While that sounds an awful lot like “Make America Racist, Sexist, Homophobic, and Imperialists Again,” I think it also struck the right tone with the people who may actually believe in him, disenfranchised, rural, white, non-college educated voters. In other words, the majority of Americans, Americans that Clinton and the Democrats ignored at their peril.

If Trump really wants to make America great, then he’s work to undo what President Obama has been doing a lot lately. He’ll promote racial unity rather than racial division.
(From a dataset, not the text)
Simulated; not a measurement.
{"formula": "IrO2", "space_group": "P4_2/mnm", "property": "relaxed structure and ground state", "method": {"name": "r²SCAN", "program": "dft", "spin_orbit_shift_from": {"band gap": "r²SCAN+SOC", "formation energy": "r²SCAN+SOC"}, "in_general": "The crystal is relaxed with density functional theory in a plane-wave PAW code, using r²SCAN, a meta-GGA functional, with spin. DFT starts from a learned potential's guess (PET-MAD or PET-OMat) where that lies near the starting structure, and from the starting structure too where the guess goes far. A few collinear magnetic orders are tried wherever a moment survives, and the relaxation keeps the starting symmetry unless such an order lowers it. All this is at 0 K, for perfectly ordered crystals, without zero-point energy, spin–orbit coupling, a Hubbard U or long-range dispersion forces."}, "values": {"volume_Å3_per_atom": 10.61, "density_g_per_cm3": 11.7, "formation_energy_eV_per_atom": -0.949, "cohesive_energy_eV_per_atom": 5.22, "band_gap_eV": 0.0, "formation_energy_with_spin_orbit_eV_per_atom": -0.983, "band_gap_with_spin_orbit_eV": 0.0, "magnetic_order": "none"}, "structure": {"cell": {"a": 4.487, "c": 3.162}, "sites": [["Ir", "2a", 0, 0, 0], ["O", "4f", 0.3087, 0.3087, 0]], "relaxed_in": "r²SCAN", "starting_structure": "a measured one from the Crystallography Open Database", "before_relaxation": {"space_group": "P4_2/mnm", "cell": {"a": 4.505, "c": 3.159}, "sites": [["Ir", "2a", 0, 0, 0], ["O", "4f", 0.3077, 0.3077, 0]]}}, "measured": ["Measured at an unlisted temperature: a = 4.505 Å and c = 3.159 Å (Bolzan et al., Acta Crystallographica B, 1997; COD 2101854). The relaxed volume is 0.7% smaller. In the measured cell, the relaxed fractional coordinates put every atom within 0.01 Å of its measured place."], "notes_on_the_results": {"notes": ["Relaxed IrO₂: space group P4_2/mnm, 6 atoms in the primitive cell, 10.61 Å³ per atom, 11.70 g/cm³", "Neighbours: Ir has 6 O (2 at 1.96 and 4 at 1.99 Å) [IrO₆ octahedron, angles 75 to 105°]. O has 3 Ir (1 at 1.96 and 2 at 1.99 Å). The shortest Ir–Ir distance is 3.16 Å.", "Formation energy: −0.949 eV per atom, from fcc Ir (space group Fm-3m) and O₂ molecules.", "Cohesive energy: 5.22 eV per atom, from free atoms. The elements' own are Ir 7.12, O 2.84. The calculated values leave out spin–orbit coupling, which lowers the cohesive energy of this crystal by 0.21 eV per atom, to 5.01. That estimate combines the change in its formation energy with those in the elements' own cohesive energies.", "Magnetism: no moments.", "This is the lowest state found from seven collinear starts. On the structure relaxed from parallel spins, rougher runs with fewer k-points give the states these energies in meV per Ir: parallel, −1.7; no moments, 0. With each relaxed and with the full k-points, none of them keeps its moments.", "Band gap (r²SCAN): none, so it is a metal. The density of states at the Fermi level, averaged over about 0.1 eV, is 0.47 per eV per atom.", "In r²SCAN it is a metal with spin–orbit coupling and without it. The coupling lowers the density of states at the Fermi level by 0.01 per eV per atom, to 0.46.", "In r²SCAN the coupling lowers the formation energy by 0.034 eV per atom, to −0.983."]}, "run_times": {"this_calculation": ["r²SCAN single point, 13 runs: from 3 s (6 atoms, 300 k-points, light settings) to 25 s (12 atoms, 160 k-points, spin-polarised, light settings) on 4 vCPUs, summing to 96 s.", "r²SCAN single point (12 atoms, 192 k-points, spin-polarised, light settings): 5 s on 16 vCPUs (AMD EPYC).", "r²SCAN relaxation, 2 runs (6 atoms, 588 k-points, spin-polarised): 7 s (5 steps) and 7 s (6 steps) on 16 vCPUs (AMD EPYC).", "r²SCAN single point (6 atoms, 300 k-points, spin-polarised, light settings): 13 s on 4 vCPUs (AMD EPYC).", "r²SCAN single point with band energies (6 atoms, 648 k-points, bands at 312 k-points): 10 s on 4 vCPUs (Intel Xeon).", "r²SCAN single point with density of states (6 atoms, 441 k-points, 3,528-point k-mesh for the density of states): 6 s on 4 vCPUs (AMD EPYC).", "r²SCAN+SOC single point with density of states (6 atoms, 441 k-points, 3,528-point k-mesh for the density of states): 8 s on 16 vCPUs (AMD EPYC).", "Together these used 16 vCPU-minutes."]}}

That’s a lot to ask of Trump considering what he’s said during the campaign, but a President owes it to their country to represent everyone, not just people of color.

Upper-middle class (and higher), college educated elites like to think they are the majority, or at least the only group who should be making decisions about what happens to this nation, and they vote based on their perception of who will represent their interests. But they aren’t everyone. What about everyone else?

Actually, in looking at the latest numbers, although Trump won 279 electoral votes to Clinton’s 228 (takes 270 to win), Clinton won 47.66% of the popular vote to Trump’s 47.5%. If more progressives had come out for Clinton and not that many more, she would have won and people like me would be the ones getting depressed today.

But she didn’t.

I think last night, the people made their voices heard, not on social media but at the polls, and after all, that’s where voices count. Not on twitter or Facebook but the votes of real people who think they have the right to be represented too, rather than to be dismissed as “deplorables”. Last night, in spite of the elites and the system rigging the election from start to finish, American citizens were able to (barely) stop the fix.

Maybe Trump just got lucky. He’s got four years to show us what he can really do beyond the name-calling and offensive comments. He may not become the best President we’ve ever had, but I think he won’t be the worst.

2 thoughts on “Who Represents the Deplorables? How Donald Trump Won the Presidency

  1. Hi James, I appreciate your unease. I would like to suggest Lance Walnau’s book “God’s Chaos Candidate” for an inspirational perspective. It is even better reading it after knowing the outcome. Blessings!